Soaking up the sun beside the Ithacan sea
I shall remember this summer break as the holiday of two extremes – scorching, dry sunshine and chill, torrential rain, as I flitted from Ithaca to Inverness.
Statue of Homer on Ithaca at daybreak
Our trip to Ithaca was a busman’s holiday for me. I was helping to run the Homeric Writers’ Workshop and Retreat, so called because the island was the start and finishing point of perhaps the most famous journey of all, that of Odysseus, as chronicled by the ancient Greek master storyteller, Homer.
Our Scottish trip was occasioned by my husband’s own odyssey – to climb all 282 Munros, the Scottish mountains of 3,000 feet or more, named after the man who first mapped them.

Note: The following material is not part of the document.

First-principles data

Calculations on a nitrogen atom occupying an oxygen lattice site (N_O) in monoclinic HfO2 (P2_1/c) (charge +2, spin 1/2, on the O site with 3 Hf at a mean 2.08 Å, about C1 symmetry, nucleus: O with 1 N at 1.39 Å and 3 Hf at 2.26 to 2.28 Å, 1.39 Å from the atom with the most spin) with PBEsol on HSE06 geometries yield a ¹⁷O hyperfine coupling (A_xx + A_yy + A_zz)/3 of -6.61 MHz, a ¹⁷O anisotropic hfi parameter (A∥ − a)/2 of -22.4 MHz, an oxygen-17 quadrupole coupling constant (QCC) of -10.8 MHz and a ∫(ρ↑ − ρ↓) dV over the atom's Voronoi cell of 0.129 electrons.

With PBEsol on HSE06 geometries, we obtain for Fe on Si's site in α-quartz SiO2 (P3221) (charge +1, spin 3/2, about C2 symmetry, nucleus: O with 2 Si at 1.60 to 1.63 Å, 4.22 Å from the atom with the most spin, mean of 2 alike, the lower in isotropic coupling's size of 2 such) a ¹⁷O hyperfine coupling (A_xx + A_yy + A_zz)/3 of -0.70 MHz, a ¹⁷O anisotropic hfi parameter (A∥ − a)/2 of -0.66 MHz, an oxygen-17 quadrupole coupling constant (QCC) of -4.98 MHz and a ∫(ρ↑ − ρ↓) dV over the atom's Voronoi cell of 0.009 electrons.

On Ithaca, the weather was idyllic: constant sunshine, cornflower-blue skies, refreshing sea breezes, all day every day. The locals apologised that there were clouds in the sky – tiny Persil-white puffballs – apparently not usually seen between June and September.
A few days later, when we flew into Inverness to meet my husband (already there in our camper van, with 20 more Munros crossed off his list before we arrived), steady rain was falling from steely skies. As we headed west for Ullapool, the clouds became more leaden. Linen sundresses, so comfortable on Ithaca, were supplemented with leggings, t-shirts, cardigans, shawls – all at once.
Not quite so enticing – the beach at Aberdeen
On Ithaca there are constant reminders to conserve water, always in short supply on this tiny island. In Scotland, there is evidence everywhere of the abundance of local water: high and raging rivers, waterfalls and landslips beside the roads. New flood defences are under construction wherever we go, and not a moment too soon. If there’s ever a global shortage of water, Scotland’s a dead cert for world domination.
Yet as we retreated southwards, I realised that my two holiday destinations weren’t so different after all, and not just because they both prompted us to haemorrhage money on dubious souvenirs.
Both have a vast diaspora, thanks to economic migrants driven to North America, Australia, and South Africa by the Highland Clearances in Scotland and by the 1953 earthquake in Ithaca.
Both landscapes are scarred by the ruins of abandoned, simple stone houses, surprisingly similar in structure and appearance.
Both populations departed with a deep love of their homeland imprinted on their hearts. Whenever they can, they return. Australian, American and South African accents abound on Ithaca. In Scotland, 2014 has been declared Homecoming year, to mark the 700th anniversary of the Battle of Bannockburn, at which the Scots trounced the English. (By chance, my husband hails from Bannockburn.)
I feel privileged to have been able to holiday in places that so many people, all over the world, will always regard as home. Yet I’m also glad to return to the Cotswolds, which, as a small child on holiday there, I resolved I would one day make my home.
Because as Homer himself once said: “Nothing is sweeter than home”. At least, that’s what it says on my Ithacan souvenir fridge magnet.